I believe that this privilege can be extended to the diaspora to allow all persons, you know, of the diaspora—Africans—to be able to visit not only Ghana, but all other African countries, without the necessity of having to travel to embassies abroad to apply for visas.

I do believe that this is a win-win. Our brothers and sisters who live in the diaspora have acquired skills that are useful to the motherland. And so by allowing you to come and go freely, and even to reside, you bring back those skills to the motherland and help us to develop our continent.

And so let me congratulate those of you who are receiving citizenship today. I believe you’re not going to be the last. This should be the first.

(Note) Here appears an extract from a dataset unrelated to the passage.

SiC, GaN and ZnO were then set aside, as their barriers had been 0.6 to 1.2 eV off in separate checks of changing the contact, and on the other eleven it was 0.30 eV off, against 0.58 eV for predicting none, with barriers that were 0.16 eV too low on average, and nearly 0.4 eV on ZnS, ZnTe and CdTe. The difference between two contacts on one III–V crystal was worse than predicting none, and so was that between two nitrides or other such compounds on Si or Ge. On Ge, counting a later comparison, six of the seven contacts that were calculated under 0.35 eV measure 0.49 to 0.60. The ordered alloys, InAs, GaSb, AlSb, AlP, BP, BAs, BeTe, CdSe, the polar faces of CdS, compound contacts on any of these but Si and Ge, hole barriers, interface energies and the effect of changing the face are unchecked.", "properties": {"electron barrier": {"bar": "missed, with an error in a change of 0.42 eV, against a bar of 0.40 and 1.50 for predicting no change, once two partly finished cases are counted", "least_change_taken_as_resolved": "0.45 eV"}}, "failed": {"a barrier's change between two contacts on one III–V crystal": "an error in a change of 0.22 eV, against a bar of 0.40 and 0.17 for predicting no change", "a barrier's change between two nitrides or other such compounds on Si or Ge": "an error in a change of 0.36 eV, against a bar of 0.40 and 0.26 for predicting no change"}}, "notes": ["every interface is clean and at 0 K; the search lets the outer 3 to 4 Å of each crystal mix, which for a reactive metal can take up most or all of the contact, as that may be only 11 Å thick", "the search is short and can miss the lowest arrangement, and the barriers have no image lowering or band bending", "the k-mesh is shifted to leave out the zone's centre, so states at a band's very edge aren't sampled; a negative barrier means that the Fermi level lies in the band, and its size is rough", "VASP supplied the band edges' small steps from the k-mesh to the true extrema, and the spin–orbit shift"], "caution": "Some of these results are doubtful; see the notes after them.", "electron_barrier_eV": 0.8, "hole_barrier_eV": 1.49, "hse06_band_gap_eV": 2.29, "interface_energy_J_per_m2": 2.45, "interface_energy_with_no_reservoir_J_per_m2": 2.92, "values_are": "means over the cells", "cells_without_a_result": 0, "barrier_standard_error_eV": 0.14, "barrier_standard_error_is": "from these cells' scatter", "chemical_potentials_against_the_elements_eV": {"Zn": -0.85, "Se": -0.85, "Os": 0.0}, "cells": [{"contact_face": "(0001)", "contact_strains_percent": [0.9, -5.4], "area_angstrom2": 68.1, "formula": "Os88Se41Zn34", "electron_barrier_eV": 0.84, "hole_barrier_eV": 1.45, "interface_energy_J_per_m2": 2.24, "rough_electron_barriers_at_the_semiconductors_upper_and_lower_faces_from_the_field_in_its_middle_eV": [1.06, 0.62], "k_mesh": [4, 4, 1], "largest_force_eV_per_angstrom": 0.096, "relaxation_settled": true, "thickest_mixed_layer_angstrom": 0.0, "contact_atoms": 88, "contact_atoms_over_3.6_angstrom_from_the_semiconductors": 66, "structure_from_the_learned_potential": {"lattice_angstrom": [[4.007, 5.667, 0.0], [-8.015, 5.667, 0.0], [0.683, 2.602, 44.727]], "species": ["Os", "Os", "Os", "Os", "Os", "Os", "Os", "Os", "Os", "Os", "Os", "Os", "Os", "Os", "Os", "Os", "Os", "Os", "Os", "Os", "Os", "Os", "Se", "Se", "Se", "Se", "Zn", "Se", "Se", "Se", "Zn", "Zn", "Zn", "Zn", "Zn", "Zn", "Se", "Se", "Se", "Se", "Se", "Se", "Zn", "Zn", "Zn", "Se", "Se", "Se", "Zn", "Zn", "Zn", "Se", "Se", "Se", "Zn", "Zn", "Zn", "Se", "Se", "Se", "Zn", "Zn", "Zn", "Se", "Se", "Se", "Zn", "Zn", "Zn", "Se", "Se", "Se", "Zn", "Zn", "Zn", "Se", "Se", "Se", "Zn", "Zn", "Zn", "Se", "Se", "Se", "Zn", "Zn", "Zn", "Zn", "Zn", "Zn", "Se", "Se", "Se", "Se", "Se", "Se", "Se", "Os", "Os", "Os", "Os", "Os", "Os", "Os", "Os", "Os", "Os", "Os", "Os", "Os", "Os", "Os", "Os", "Os", "Os", "Os", "Os", "Os", "Os", "Os", "Os", "Os", "Os", "Os", "Os", "Os", "Os", "Os", "Os", "Os", "Os", "Os", "Os", "Os", "Os", "Os", "Os", "Os", "Os", "Os", "Os", "Os", "Os", "Os", "Os", "Os", "Os", "Os", "Os", "Os", "Os", "Os", "Os", "Os", "Os", "Os", "Os", "Os", "Os", "Os", "Os", "Os", "Os"], "cartesian_positions_angstrom": [[2.278, 6.465, -16.667], [-7.212, 6.997, -16.655], [-3.556, 2.861, -16.644], [-2.096, 8.026, -16.629], [-4.654, 7.5, -16.622], [-1.005, 3.381, -16.626], [-2.839, 5.438, -16.614], [-0.279, 5.951, -16.617], [-3.926, 10.081, -16.618], [1.535, 3.896, -16.614], [-5.378, 4.92, -16.609], [-2.074, 2.285, -14.535], [-5.768, 6.457, -14.514], [-5.047, 9.017, -14.504], [-1.345, 4.882, -14.508], [1.173, 5.408, -14.506], [-3.206, 6.956, -14.504], 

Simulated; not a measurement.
{"material": "amorphous SiO₂/largely crystalline HfO₂ with an oxide layer of 75% Pm and 25% Pb", "family": "dipole layers between amorphous silica and largely crystalline hafnia", "design": {"dopant": "Pm", "codopant": "Pb", "share": 25}, "added_cations_1e14_per_cm2": {"Pb": 1.81, "Pm": 5.44}, "method": "Learned potentials made this structure. NEP89 quenched the two films, and PET-MAD relaxed them, and then, with every mass set to 25 u, melted the middle of the stack at 5000 K, held it at 3200 K for 4.5 ps, cooled it to 1400 K in 9 ps and then to 100 K, and relaxed it. r²SCAN in our DFT code at 500 eV (PAW, Γ point, dipole correction) then relaxed it for up to 12 steps, towards 0.12 eV/Å. Atoms tagged 0 stayed where the potentials put them, and those tagged 2 moved as one body. The undoped stacks' and crystalline oxides' values were calculated beforehand in our DFT code, with the same PAW files. A threshold shift is the vacuum step of a blank, which is the same stack with a layer of HfO₂, less this stack's. The learned potential is poor for open 4f shells, so it melted La in place of Pm, and only the DFT relaxation tells the two apart. There Pm is trivalent, with its 4f electrons held in the core, so their levels are left out of the gap.", "check_against_measurements": "This method missed its check: for six elements, differences between mean shifts were 0.32 V off, where 0.25 was allowed and predicting no change gives 0.44. That supports a large change's direction, and not its size. The other quantities are unchecked. No measured shift was compared for Pb. No measured shift was compared for Pm.", "limits": "There is no silicon channel, gate metal or fixed charge, and the layer was put at the interface by hand. The potentials have no explicit long-range electrostatics. PET-MAD's energies favour large dipoles more than r²SCAN's do, so it probably exaggerates differences between layers. The slab's free faces can set its gap. The melt's height is fixed by an assumed volume for each oxide, which the added thickness mostly repeats.", "note": "This is one small glass. Its step scatters from glass to glass by 0.6 to 1.2 V, depending on the layer, so only the mean of many is a prediction. A state's shares are as our DFT code divides it among the atoms, and another division would give other shares.", "caution": "Some of these results are doubtful; see the notes after them.", "zero_of_the_shifts": "The blank only adds HfO₂ to HfO₂, which should shift nothing, yet its vacuum step lies 0.26 ± 0.05 V from that of the stack with no layer, for an unknown cause. So the zero of these shifts is unsure by about that much, and those from the blank were mostly more negative than the measured ones.", "threshold_shift_of_all_cells_V": {"mean": -0.621, "standard_error": 0.069, "cells": 128, "mean_from_the_stack_with_no_layer": -0.356}, "r2SCAN": {"vacuum_step_hafnia_less_silica_eV": -1.312, "slab_gap_eV": 3.766, "highest_filled_state_shares": {"O": 0.96, "Si": 0.0, "Hf": 0.04, "Pb": 0.0, "Pm": 0.0}, "lowest_empty_state_shares": {"O": 0.46, "Si": 0.02, "Hf": 0.15, "Pb": 0.2, "Pm": 0.18}, "threshold_shift_V": -0.281, "largest_force_left_eV_per_angstrom": 0.265, "dopants": {"Pb": {"effective_coordination_number": 3.01, "oxygen_bond_angstrom": 2.344, "share_of_its_oxygens_on_Si": 0.83, "share_of_its_oxygens_on_Hf": 0.17}, "Pm": {"effective_coordination_number": 5.58, "oxygen_bond_angstrom": 2.399, "share_of_its_oxygens_on_Si": 0.26, "share_of_its_oxygens_on_Hf": 0.74}}, "Si_O_Si_bridges": 43, "oxygens_on_one_Si": 10, "O_O_bonds": 0}, "structure_from_the_learned_potentials": {"cell_angstrom": [10.5, 10.5, 29.0], "elements": "O O O Si O Si O Si O O O Si Si O Si O Si O O Si O O O Si Si O O O Si Si O Si O Si O Si O Si O Si O O Si O Si O O O O Si O O O O O O O O O O Si O Si O Si O O O O O Si O O O O O Hf O Hf Hf Hf Hf O O O O Hf O O Hf O O Hf O O Hf O O Hf O O O Hf O O O O Hf O Hf Hf O O O Hf O Hf O Hf O Hf O O Hf O O O O O O O O O O Hf Hf O Hf O Hf O O Hf O O O Pb O Pm O O Pm O Pm O Pm O Pm Pb O O O Pm", "tags": "0001011001011100000101101101110001101010100110110100101011000011010100011111211122112121222222122211211121212212221112121112222121121121221221121111111111111111111", "positions_angstrom": [[5.747, 2.725, 7.39], [1.735, 3.892, 5.421], [0.318, 4.396, 7.568], [6.59, 2.732, 8.77], [6.294, 5.914, 7.25], [6.071, 1.96, 11.581], [4.77, 1.116, 12.06], [0.259, 4.372, 5.94], [9.318, 0.576, 5.16], [6.267, 5.362, 13.88], [5.131, 6.697, 5.154], [2.236, 8.607, 13.667], [0.76, 4.888, 9.05], [1.827, 3.991, 9.831], [8.843, 1.992, 5.82], [10.344, 5.91, 5.537], [7.461, 5.685, 8.352], [9.013, 8.357, 5.8], [1.593, 8.544, 7.524], [6.826, 8.152, 10.216], [6.5, 4.325, 5.199], [5.523, 8.846, 9.57], [9.623, 6.886, 11.763], [5.953, 2.95, 5.801], [1.525, 7.966, 9.04], [6.589, 7.909, 11.779], [3.918, 0.04, 8.387], [9.875, 4.975, 9.947], [9.605, 5.276, 11.504], [4.177, 8.939, 8.73], [9.634, 3.344, 5.33], [9.035, 6.769, 6.002], [1.346, 0.962, 8.192], [4.436, 0.275, 13.442], [7.393, 1.0, 11.402], [6.416, 5.857, 5.621], [0.398, 8.533, 10.062], [2.049, 9.017, 6.041], [7.267, 1.258, 8.865], [10.226, 0.905, 8.223], [7.166, 6.675, 9.599], [4.352, 7.884, 7.493], [3.193, 3.701, 6.149], [1.362, 6.386, 8.908], [7.291, 4.268, 13.247], [0.735, 9.336, 5.184], [2.969, 8.386, 9.67], [5.772, 10.044, 13.98], [9.304, 1.963, 7.389], [8.087, 0.433, 10.015], [8.743, 6.346, 7.574], [9.842, 10.011, 7.496], [8.325, 3.712, 14.382], [4.4, 3.028, 5.236], [3.091, 7.368, 14.348], [3.531, 5.275, 6.63], [5.767, 2.791, 10.202], [6.326, 3.007, 12.807], [7.236, 1.981, 5.485], [2.794, 10.474, 6.149], [9.833, 9.723, 5.896], [7.792, 6.409, 5.046], [10.486, 8.289, 11.626], [9.618, 9.385, 12.376], [3.943, 6.858, 6.257], [9.647, 0.869, 9.754], [7.516, 4.09, 8.669], [3.221, 9.74, 13.077], [2.828, 7.73, 5.443], [3.059, 2.506, 7.272], [2.815, 0.906, 7.501], [7.956, 9.32, 9.946], [3.377, 4.271, 13.241], [5.491, 2.543, 19.867], [0.919, 7.827, 17.962], [0.423, 2.629, 18.144], [0.521, 5.67, 23.523], [2.906, 2.029, 17.787], [1.026, 1.487, 16.591], [0.423, 6.896, 19.822], [2.272, 8.334, 22.419], [7.52, 5.671, 23.523], [6.623, 7.963, 15.593], [6.322, 5.484, 19.463], [7.521, 6.923, 21.94], [7.265, 10.143, 17.748], [9.27, 8.334, 22.422], [9.387, 0.281, 19.446], [7.518, 4.199, 22.136], [5.767, 3.083, 22.425], [0.519, 9.449, 22.136], [9.269, 4.523, 23.951], [7.522, 0.418, 23.529], [7.518, 1.672, 21.948], [1.868, 5.643, 16.368], [0.52, 0.417, 23.53], [5.775, 9.771, 23.951], [2.27, 4.52, 23.953], [2.622, 9.344, 18.862], [2.118, 0.317, 20.163], [7.523, 9.452, 22.132], [9.163, 5.683, 19.948], [9.494, 4.136, 18.797], [8.118, 7.185, 17.832], [5.765, 1.715, 23.902], [6.215, 8.488, 20.244], [2.268, 6.963, 23.891], [0.404, 1.436, 19.908], [5.77, 6.966, 23.893], [4.019, 5.67, 23.521], [2.122, 7.591, 16.285], [4.017, 4.197, 22.133], [9.268, 9.769, 23.954], [9.272, 1.713, 23.902], [5.931, 3.968, 18.422], [2.125, 8.025, 20.259], [2.163, 4.045, 17.724], [2.267, 1.71, 23.904], [7.568, 6.337, 16.115], [5.767, 4.525, 23.947], [3.635, 1.676, 19.706], [6.568, 4.567, 16.522], [4.1, 4.368, 17.653], [2.268, 3.08, 22.428], [0.52, 6.922, 21.938], [4.02, 6.923, 21.938], [2.272, 9.768, 23.949], [9.332, 8.183, 20.153], [9.272, 6.964, 23.895], [9.591, 1.392, 16.106], [7.787, 2.997, 18.276], [0.52, 1.67, 21.946], [2.18, 2.957, 20.235], [6.236, 1.936, 16.068], [9.268, 3.082, 22.427], [8.006, 2.774, 16.229], [4.017, 1.671, 21.946], [5.773, 8.334, 22.419], [9.518, 2.892, 20.354], [4.022, 0.418, 23.529], [4.025, 9.45, 22.135], [0.916, 5.133, 18.912], [7.499, 7.035, 19.808], [0.52, 4.197, 22.136], [1.338, 9.001, 14.996], [8.116, 4.771, 11.949], [1.943, 3.057, 11.786], [4.391, 10.421, 18.909], [6.969, 0.306, 19.892], [9.059, 6.717, 14.878], [3.568, 8.491, 17.205], [7.748, 8.604, 13.5], [1.384, 7.995, 12.444], [4.472, 3.395, 15.123], [1.189, 10.37, 17.729], [9.379, 9.352, 17.657], [9.301, 4.5, 16.75], [0.107, 4.936, 14.805], [4.35, 6.164, 12.627], [1.707, 3.197, 15.8], [3.864, 1.217, 14.638], [0.197, 4.534, 12.458], [5.458, 10.01, 16.416]]}, "structure_after_r2SCAN": {"cell_angstrom": [10.5, 10.5, 29.0], "elements": "O O O Si O Si O Si O O O Si Si O Si O Si O O Si O O O Si Si O O O Si Si O Si O Si O Si O Si O Si O O Si O Si O O O O Si O O O O O O O O O O Si O Si O Si O O O O O Si O O O O O Hf O Hf Hf Hf Hf O O O O Hf O O Hf O O Hf O O Hf O O Hf O O O Hf O O O O Hf O Hf Hf O O O Hf O Hf O Hf O Hf O O Hf O O O O O O O O O O Hf Hf O Hf O Hf O O Hf O O O Pb O Pm O O Pm O Pm O Pm O Pm Pb O O O Pm", "tags": "0001011001011100000101101101110001101010100110110100101011000011010100011111211122112121222222122211211121212212221112121112222121121121221221121111111111111111111", "positions_angstrom": [[5.747, 2.725, 7.39], [1.735, 3.892, 5.421], [0.318, 4.396, 7.568], [6.591, 2.735, 8.782], [6.294, 5.914, 7.25], [6.192, 2.054, 11.653], [4.897, 1.291, 12.265], [0.259, 4.372, 5.94], [9.318, 0.576, 5.16], [6.87, 5.585, 13.705], [5.131, 6.697, 5.154], [2.424, 8.599, 13.404], [0.923, 4.875, 8.994], [1.999, 3.942, 9.72], [8.843, 1.992, 5.82], [10.344, 5.91, 5.537], [7.461, 5.685, 8.352], [9.013, 8.357, 5.8], [1.593, 8.544, 7.524], [6.833, 8.182, 10.17], [6.5, 4.325, 5.199], [5.582, 8.902, 9.474], [9.609, 6.93, 11.686], [5.953, 2.95, 5.801], [1.586, 7.95, 9.025], [6.505, 7.931, 11.708], [3.918, 0.04, 8.387], [10.075, 5.033, 9.893], [9.838, 5.321, 11.445], [4.195, 8.953, 8.714], [9.634, 3.344, 5.33], [9.035, 6.769, 6.002], [1.346, 0.962, 8.192], [4.499, 0.195, 13.44], [7.461, 1.061, 11.412], [6.416, 5.857, 5.621], [0.401, 8.508, 9.978], [2.049, 9.017, 6.041], [7.262, 1.256, 8.871], [10.226, 0.905, 8.223], [7.165, 6.691, 9.583], [4.352, 7.884, 7.493], [3.193, 3.701, 6.149], [1.552, 6.364, 8.862], [7.696, 4.284, 13.17], [0.735, 9.336, 5.184], [3.006, 8.411, 9.677], [5.796, 9.911, 13.96], [9.304, 1.963, 7.389], [8.103, 0.455, 10.027], [8.743, 6.346, 7.574], [9.842, 10.011, 7.496], [8.819, 3.604, 14.128], [4.4, 3.028, 5.236], [3.374, 7.364, 13.936], [3.531, 5.275, 6.63], [5.809, 2.819, 10.247], [6.542, 3.128, 12.842], [7.236, 1.981, 5.485], [2.794, 10.474, 6.149], [9.833, 9.723, 5.896], [7.792, 6.409, 5.046], [10.516, 8.316, 11.552], [9.656, 9.383, 12.348], [3.943, 6.858, 6.257], [9.658, 0.881, 9.752], [7.516, 4.09, 8.669], [3.313, 9.791, 12.775], [2.828, 7.73, 5.443], [3.059, 2.506, 7.272], [2.815, 0.906, 7.501], [7.983, 9.34, 9.964], [3.774, 4.158, 13.164], [6.297, 2.629, 19.494], [1.595, 7.986, 17.594], [1.16, 2.705, 17.734], [1.317, 5.807, 23.056], [3.664, 2.026, 17.313], [1.965, 1.428, 16.025], [1.14, 7.0, 19.396], [3.068, 8.471, 21.952], [8.316, 5.808, 23.056], [7.218, 7.949, 15.486], [7.092, 5.72, 18.797], [8.318, 7.06, 21.473], [8.117, 10.418, 17.285], [10.066, 8.471, 21.955], [10.123, 0.351, 19.095], [8.315, 4.336, 21.669], [6.563, 3.22, 21.959], [1.316, 9.586, 21.669], [10.065, 4.66, 23.484], [8.318, 0.555, 23.062], [8.314, 1.809, 21.481], [2.471, 5.703, 16.121], [1.316, 0.554, 23.063], [6.571, 9.908, 23.484], [3.066, 4.658, 23.486], [3.361, 9.462, 18.476], [2.962, 0.443, 19.81], [8.319, 9.588, 21.665], [9.869, 5.773, 19.518], [10.208, 4.181, 18.409], [9.031, 7.417, 17.428], [6.561, 1.852, 23.435], [7.051, 8.699, 19.752], [3.064, 7.1, 23.424], [1.184, 1.482, 19.415], [6.566, 7.103, 23.426], [4.815, 5.807, 23.055], [2.781, 7.611, 15.981], [4.813, 4.334, 21.666], [10.064, 9.906, 23.487], [10.068, 1.85, 23.435], [6.649, 4.059, 18.017], [2.898, 8.115, 19.816], [2.82, 4.042, 17.485], [3.064, 1.848, 23.437], [8.25, 6.302, 15.946], [6.564, 4.662, 23.481], [4.451, 1.749, 19.279], [7.243, 4.467, 16.147], [4.793, 4.32, 17.238], [3.064, 3.217, 21.961], [1.316, 7.059, 21.471], [4.816, 7.06, 21.471], [3.069, 9.905, 23.482], [10.108, 8.3, 19.769], [10.069, 7.101, 23.428], [10.415, 1.381, 15.742], [8.474, 2.964, 17.926], [1.316, 1.807, 21.479], [3.032, 3.127, 19.682], [6.786, 1.844, 15.679], [10.064, 3.219, 21.96], [8.62, 2.597, 15.916], [4.813, 1.808, 21.479], [6.569, 8.471, 21.952], [10.29, 2.931, 19.922], [4.818, 0.555, 23.062], [4.821, 9.587, 21.668], [1.595, 5.215, 18.569], [8.303, 7.209, 19.342], [1.316, 4.334, 21.669], [1.721, 9.002, 14.843], [8.422, 4.613, 11.766], [2.19, 3.095, 11.705], [5.186, 10.507, 18.451], [7.848, 0.484, 19.455], [9.549, 6.63, 14.54], [4.258, 8.552, 16.832], [7.95, 8.201, 13.324], [1.435, 7.999, 12.301], [4.875, 3.182, 14.99], [1.856, 10.56, 17.513], [10.178, 9.559, 17.216], [9.869, 4.56, 16.411], [0.721, 4.961, 14.651], [4.721, 6.013, 12.393], [2.359, 3.316, 15.516], [3.756, 1.033, 14.679], [0.559, 4.751, 12.357], [6.19, 9.943, 16.264]]}, "notes_on_the_results": {"known_limit": "Where our DFT code holds a lanthanide's 4f shell in the core, it uses pslibrary's PAW files with an added f projector. That projector was set by agreement with VASP, so a repeat in VASP isn't wholly independent. "}, "run_times": ["melt and quench of 2 cells with the learned potential PET-MAD, 64 runs (163 atoms): 2,333 to 4,987 s each on 4 vCPUs (AMD EPYC, Intel Xeon).", "r²SCAN relaxation in our DFT code, 128 runs (163 atoms): 156 to 1,598 s each on 16 vCPUs (AMD EPYC, Intel Xeon).", "HSE06 single point in our DFT code, 4 runs (163 atoms): 1,265 to 1,348 s each on 16 vCPUs (AMD EPYC, Intel Xeon)."]}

And I’d just like to say that the minister read the act which has some very inimical and unpleasant things in there, but it will not come to that. It’s your right. You’re Ghanaians. You’re gonna live here. You’re gonna live as brothers and sisters. And you’re gonna be forever.

And so on behalf of the government and your brothers and sisters, Ghanaians, I wish to warmly welcome you back home.

And to say that, as we say in the Akan language: Akwaaba.

And it is my hope that this citizenship that has been restored to you will be one that will be beneficial to you coming home, and those of us here. I believe that you bring back some of the benefits of learning, of science, and so many things back home. And I believe and hope that it will be of benefit to your brothers and sisters you left back home.

Thank you very much. May God richly bless all of you. Thank you.